Kelly Berg
Unknown Horizon
Craig Krull Gallery
April 14 – May 26, 2018
Kelly Berg’s debut show at Craig Krull Gallery is a shimmering, tactile teleportation into a land both reminiscent of and alien from our own. Hard is juxtaposed with soft, past is juxtaposed with present, two dimensional juxtaposed with three… and the results are atmospheric.

Edge of the World
Previously having focused on more abstract renderings of ink and acrylic on paper, Berg has instilled these new works with what the gallery describes as a “lifelong obsession with extreme weather and geology” in a more literal way, through a system “she equates with geological layering and excavations.” Acrylic, plaster, wire, mesh, and wood come together to create scenes of natural wonders.

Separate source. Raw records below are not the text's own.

[HSE06 on r2SCAN geometries] SiGe:Sn (F-43m, [Sn] = 1.5×10²¹ cm⁻³, 6.25% of the Si sublattice), chemically ordered alloy, periodic neutral impurities, r2SCAN lattice of the undoped host, spin-orbit coupling neglected (remark: not checked against measurements): conduction band energy at the L point with respect to the CBM in the pristine host = 0.426 eV, L-valley energy shift with respect to the CB edge due to doping = 0.042 eV
[HSE06 on r2SCAN geometries] SiGe (F-43m) at a substitutional Ga doping level of 8.7×10²⁰ cm⁻³ (Ge-site dopant fraction x = 3.7%), chemically ordered alloy, periodic neutral impurities, r2SCAN lattice of the undoped host, spin-orbit coupling neglected (remark: not checked against measurements): conduction band energy at the L point with respect to the CBM in the pristine host = 0.430 eV, L-valley energy shift with respect to the CB edge due to doping = 0.008 eV
[TASK on r2SCAN geometries] GaAs (F-43m) at a substitutional Cd doping level of 6.9×10²⁰ cm⁻³ (Ga-site dopant fraction x = 3.12%), neutral dopants in a periodic supercell, undoped r2SCAN lattice parameters, without SOC (remark: not checked against measurements): conduction band energy at the L point with respect to the CBM in the pristine host = 0.337 eV, L-valley energy shift with respect to the CB edge due to doping = 0.019 eV
[LAK on r2SCAN geometries] SiGe (F-43m) at a substitutional B doping level of 2.2×10²⁰ cm⁻³ (Ge-site dopant fraction x = 0.926%), chemically ordered alloy, periodic neutral impurities, r2SCAN lattice of the undoped host, spin-orbit coupling neglected (remark: not checked against measurements): conduction band energy at the L point with respect to the CBM in the pristine host = 0.450 eV, L-valley energy shift with respect to the CB edge due to doping = -0.007 eV
[r²SCAN] SiGe (F-43m) at a substitutional N doping level of 2.2×10²⁰ cm⁻³ (Si-site dopant fraction x = 0.926%), chemically ordered alloy, periodic neutral impurities, r2SCAN lattice of the undoped host, spin-orbit coupling neglected (remark: not checked against measurements): conduction band energy at the L point with respect to the CBM in the pristine host = 0.421 eV, L-valley energy shift with respect to the CB edge due to doping = -0.020 eV
[LAK on r2SCAN geometries] GaAs (F-43m) with Mg on 6.25% of the Ga sites (1.4×10²¹ cm⁻³), periodic array of neutral dopants, at the undoped r2SCAN lattice, no spin-orbit coupling (remark: not checked against measurements): conduction band energy at the L point with respect to the CBM in the pristine host = 0.276 eV, L-valley energy shift with respect to the CB edge due to doping = -0.029 eV
[TASK on r2SCAN geometries] GaAs (F-43m) at a substitutional C doping level of 8.1×10²⁰ cm⁻³ (Ga-site dopant fraction x = 3.7%), neutral dopants in a periodic supercell, undoped r2SCAN lattice parameters, without SOC (remark: not checked against measurements): conduction band energy at the L point with respect to the CBM in the pristine host = 0.337 eV
[LAK on r2SCAN geometries] SiGe (F-43m) at a substitutional N doping level of 3.7×10²⁰ cm⁻³ (Si-site dopant fraction x = 1.56%), chemically ordered alloy, periodic neutral impurities, r2SCAN lattice of the undoped host, spin-orbit coupling neglected (remark: not checked against measurements): conduction band energy at the L point with respect to the CBM in the pristine host = 0.451 eV
[HSE06 on r2SCAN geometries] SiGe (F-43m) at a substitutional Pb doping level of 7.3×10²⁰ cm⁻³ (Ge-site dopant fraction x = 3.12%), chemically ordered alloy, periodic neutral impurities, r2SCAN lattice of the undoped host, spin-orbit coupling neglected (remark: not checked against measurements): conduction band energy at the L point with respect to the CBM in the pristine host = 0.427 eV, L-valley energy shift with respect to the CB edge due to doping = 0.010 eV
[LAK on r2SCAN geometries] GaAs (F-43m) at a substitutional Se doping level of 6.9×10²⁰ cm⁻³ (As-site dopant fraction x = 3.12%), neutral dopants in a periodic supercell, undoped r2SCAN lattice parameters, without SOC (remark: not checked against measurements): conduction band energy at the L point with respect to the CBM in the pristine host = 0.269 eV, L-valley energy shift with respect to the CB edge due to doping = 0.069 eV
[r²SCAN] SiGe:Pb (F-43m, [Pb] = 1.5×10²¹ cm⁻³, 6.25% of the Si sublattice), chemically ordered alloy, periodic neutral impurities, r2SCAN lattice of the undoped host, spin-orbit coupling neglected (remark: not checked against measurements): conduction band energy at the L point with respect to the CBM in the pristine host = 0.421 eV, L-valley energy shift with respect to the CB edge due to doping = 0.000 eV
[HSE06 on r2SCAN geometries] GaAs (F-43m) at a substitutional O doping level of 6.9×10²⁰ cm⁻³ (As-site dopant fraction x = 3.12%), neutral dopants in a periodic supercell, undoped r2SCAN lattice parameters, without SOC (remark: not checked against measurements; its carriers are neither clearly free nor bound): conduction band energy at the L point with respect to the CBM in the pristine host = 0.411 eV
[TASK on r2SCAN geometries] GaAs (F-43m) at a substitutional Be doping level of 8.1×10²⁰ cm⁻³ (Ga-site dopant fraction x = 3.7%), neutral dopants in a periodic supercell, undoped r2SCAN lattice parameters, without SOC (remark: not checked against measurements): conduction band energy at the L point with respect to the CBM in the pristine host = 0.337 eV, L-valley energy shift with respect to the CB edge due to doping = -0.013 eV
[LAK on r2SCAN geometries] SiGe (F-43m) at a substitutional Sn doping level of 3.7×10²⁰ cm⁻³ (Si-site dopant fraction x = 1.56%), chemically ordered alloy, periodic neutral impurities, r2SCAN lattice of the undoped host, spin-orbit coupling neglected (remark: not checked against measurements): conduction band energy at the L point with respect to the CBM in the pristine host = 0.451 eV, L-valley energy shift with respect to the CB edge due to doping = -0.007 eV
[HSE06 on r2SCAN geometries] GaAs (F-43m) with S on 6.25% of the As sites (1.4×10²¹ cm⁻³), periodic array of neutral dopants, at the undoped r2SCAN lattice, no spin-orbit coupling (remark: not checked against measurements): conduction band energy at the L point with respect to the CBM in the pristine host = 0.414 eV, L-valley energy shift with respect to the CB edge due to doping = 0.148 eV
[r²SCAN] GaAs (F-43m) at a substitutional C doping level of 3.4×10²⁰ cm⁻³ (As-site dopant fraction x = 1.56%), neutral dopants in a periodic supercell, undoped r2SCAN lattice parameters, without SOC (remark: not checked against measurements): conduction band energy at the L point with respect to the CBM in the pristine host = 0.410 eV, L-valley energy shift with respect to the CB edge due to doping = 0.068 eV
[TASK on r2SCAN geometries] GaAs (F-43m) at a substitutional Ge doping level of 3.4×10²⁰ cm⁻³ (Ga-site dopant fraction x = 1.56%), neutral dopants in a periodic supercell, undoped r2SCAN lattice parameters, without SOC (remark: not checked against measurements): conduction band energy at the L point with respect to the CBM in the pristine host = 0.338 eV
[r²SCAN] SiGe (F-43m) at a substitutional N doping level of 7.3×10²⁰ cm⁻³ (Si-site dopant fraction x = 3.12%), chemically ordered alloy, periodic neutral impurities, r2SCAN lattice of the undoped host, spin-orbit coupling neglected (remark: not checked against measurements): conduction band energy at the L point with respect to the CBM in the pristine host = 0.421 eV
[r²SCAN] SiGe:Ga (F-43m, [Ga] = 1.5×10²¹ cm⁻³, 6.25% of the Si sublattice), chemically ordered alloy, periodic neutral impurities, r2SCAN lattice of the undoped host, spin-orbit coupling neglected (remark: not checked against measurements): conduction band energy at the L point with respect to the CBM in the pristine host = 0.421 eV, L-valley energy shift with respect to the CB edge due to doping = 0.017 eV
[LAK on r2SCAN geometries] SiGe (F-43m) with Tl on 3.12% of the Si sites (7.3×10²⁰ cm⁻³), ordered alloy, periodic array of neutral dopants, at the undoped r2SCAN lattice, no spin-orbit coupling (remark: not checked against measurements): conduction band energy at the L point with respect to the CBM in the pristine host = 0.451 eV, L-valley energy shift with respect to the CB edge due to doping = 0.008 eV
[LAK on r2SCAN geometries] GaAs (F-43m) with C on 6.25% of the Ga sites (1.4×10²¹ cm⁻³), periodic array of neutral dopants, at the undoped r2SCAN lattice, no spin-orbit coupling (remark: not checked against measurements; its carriers are neither clearly free nor bound): conduction band energy at the L point with respect to the CBM in the pristine host = 0.276 eV
[HSE06 on r2SCAN geometries] SiGe:N (F-43m, [N] = 1.5×10²¹ cm⁻³, 6.25% of the Si sublattice), chemically ordered alloy, periodic neutral impurities, r2SCAN lattice of the undoped host, spin-orbit coupling neglected (remark: not checked against measurements; its carriers are neither clearly free nor bound): conduction band energy at the L point with respect to the CBM in the pristine host = 0.426 eV
[LAK on r2SCAN geometries] SiGe (F-43m) with Ga on 3.12% of the Si sites (7.3×10²⁰ cm⁻³), ordered alloy, periodic array of neutral dopants, at the undoped r2SCAN lattice, no spin-orbit coupling (remark: not checked against measurements): conduction band energy at the L point with respect to the CBM in the pristine host = 0.451 eV, L-valley energy shift with respect to the CB edge due to doping = 0.008 eV
[HSE06 on r2SCAN geometries] GaAs:Cd (F-43m, [Cd] = 1.4×10²¹ cm⁻³, 6.25% of the Ga sublattice), neutral dopants in a periodic supercell, undoped r2SCAN lattice parameters, without SOC (remark: not checked against measurements): conduction band energy at the L point with respect to the CBM in the pristine host = 0.414 eV, L-valley energy shift with respect to the CB edge due to doping = 0.000 eV
[TASK on r2SCAN geometries] SiGe:Pb (F-43m, [Pb] = 1.5×10²¹ cm⁻³, 6.25% of the Ge sublattice), chemically ordered alloy, periodic neutral impurities, r2SCAN lattice of the undoped host, spin-orbit coupling neglected (remark: not checked against measurements): conduction band energy at the L point with respect to the CBM in the pristine host = 0.541 eV, L-valley energy shift with respect to the CB edge due to doping = 0.030 eV
[LAK on r2SCAN geometries] GaAs (F-43m) with Al on 6.25% of the Ga sites (1.4×10²¹ cm⁻³), periodic array of neutral dopants, at the undoped r2SCAN lattice, no spin-orbit coupling (remark: not checked against measurements): conduction band energy at the L point with respect to the CBM in the pristine host = 0.276 eV, L-valley energy shift with respect to the CB edge due to doping = -0.032 eV
[LAK on r2SCAN geometries] SiGe (F-43m) at a substitutional B doping level of 2.2×10²⁰ cm⁻³ (Si-site dopant fraction x = 0.926%), chemically ordered alloy, periodic neutral impurities, r2SCAN lattice of the undoped host, spin-orbit coupling neglected (remark: not checked against measurements): conduction band energy at the L point with respect to the CBM in the pristine host = 0.450 eV, L-valley energy shift with respect to the CB edge due to doping = -0.008 eV
[r²SCAN] GaAs:Ge (F-43m, [Ge] = 1.4×10²¹ cm⁻³, 6.25% of the As sublattice), neutral dopants in a periodic supercell, undoped r2SCAN lattice parameters, without SOC (remark: not checked against measurements): conduction band energy at the L point with respect to the CBM in the pristine host = 0.411 eV, L-valley energy shift with respect to the CB edge due to doping = -0.041 eV
[HSE06 on r2SCAN geometries] SiGe:Sb (F-43m, [Sb] = 1.5×10²¹ cm⁻³, 6.25% of the Ge sublattice), chemically ordered alloy, periodic neutral impurities, r2SCAN lattice of the undoped host, spin-orbit coupling neglected (remark: not checked against measurements): conduction band energy at the L point with respect to the CBM in the pristine host = 0.426 eV, L-valley energy shift with respect to the CB edge due to doping = 0.046 eV
[LAK on r2SCAN geometries] SiGe (F-43m) at a substitutional Bi doping level of 2.2×10²⁰ cm⁻³ (Ge-site dopant fraction x = 0.926%), chemically ordered alloy, periodic neutral impurities, r2SCAN lattice of the undoped host, spin-orbit coupling neglected (remark: not checked against measurements): conduction band energy at the L point with respect to the CBM in the pristine host = 0.451 eV, L-valley energy shift with respect to the CB edge due to doping = 0.020 eV
[r²SCAN] GaAs (F-43m) with Si on 3.12% of the Ga sites (6.9×10²⁰ cm⁻³), periodic array of neutral dopants, at the undoped r2SCAN lattice, no spin-orbit coupling (remark: not checked against measurements): conduction band energy at the L point with respect to the CBM in the pristine host = 0.409 eV, L-valley energy shift with respect to the CB edge due to doping = 0.012 eV
[LAK on r2SCAN geometries] SiGe (F-43m) with Al on 0.926% of the Si sites (2.2×10²⁰ cm⁻³), ordered alloy, periodic array of neutral dopants, at the undoped r2SCAN lattice, no spin-orbit coupling (remark: not checked against measurements): conduction band energy at the L point with respect to the CBM in the pristine host = 0.450 eV, L-valley energy shift with respect to the CB edge due to doping = 0.004 eV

Her foray into building up material on top of canvas began, however, several years ago (think back to, for instance, 2013’s El Diablo de Los Angeles).

Geo Awakening
Works small and large are hung side by side in this exhibition. Multiple mediums are used, leading Berg’s creations to exist somewhere between sculpture and painting. Both realistic and not, her fantastical, nearly intergalactic pieces capture, as the gallery writes, a chaos “emblematic of our anxious age.” This chaos could be seen embodied, for example, through her use of “pyramids as symbols of transcendence, providing an ancient human context within this shifting natural tangle of lightning and lava.”

Distant Inferno
Works such as Mysteries of the Inner Earth exist like relics found in the tomb of a pharaoh; gold shards self-assuredly jut out of a beautifully-painted pyramid. Like ancient icebergs from a previous geologic age, Winds of Change shows sculpted snowy mounds encapsulating vague crevices painted on canvas. More overtly material statements include Golden Electric, in which fabrics like iridescent film are employed to invigorate a colorful, textured and metallic lightning bolt.

Golden Electric
Volcanoes also frequent the walls of the exhibition, a motif particularly appropriate at this moment in time, given that in early May, Kilauea, the most active of Hawaii‘s volcanoes, erupted. Following a trip there several years ago, during which time she walked amid the lava of these very formations, Berg was inspired to work around the theme of natural disasters, and is interested in “presenting them in a way that is beautiful and sublime while simultaneously ominous and posing questions about humanity’s role in all of it.”
The grandeur of metallic volume also grants an other-worldliness to the works, but their insistence on framing natural occurrences makes them all too real, and inherently, a bit uncomfortable. Nighttime at Kilauea almost foreshadows the current disastrous eruption of that volcano – a consciousness not received from intake of media, but from being physically, emotionally and artistically invested in this earth.

Inner Earth
Like meteors or comets with reflective and radioactive surfaces, these pieces are familiar but feel as though they could have traveled in from outside of this astral-like atmosphere. Explorative of the very forms and phenomena that establish and disband the world we inhabit, these works intimately command viewers to consider their own place within such power, force and enduring sublimity.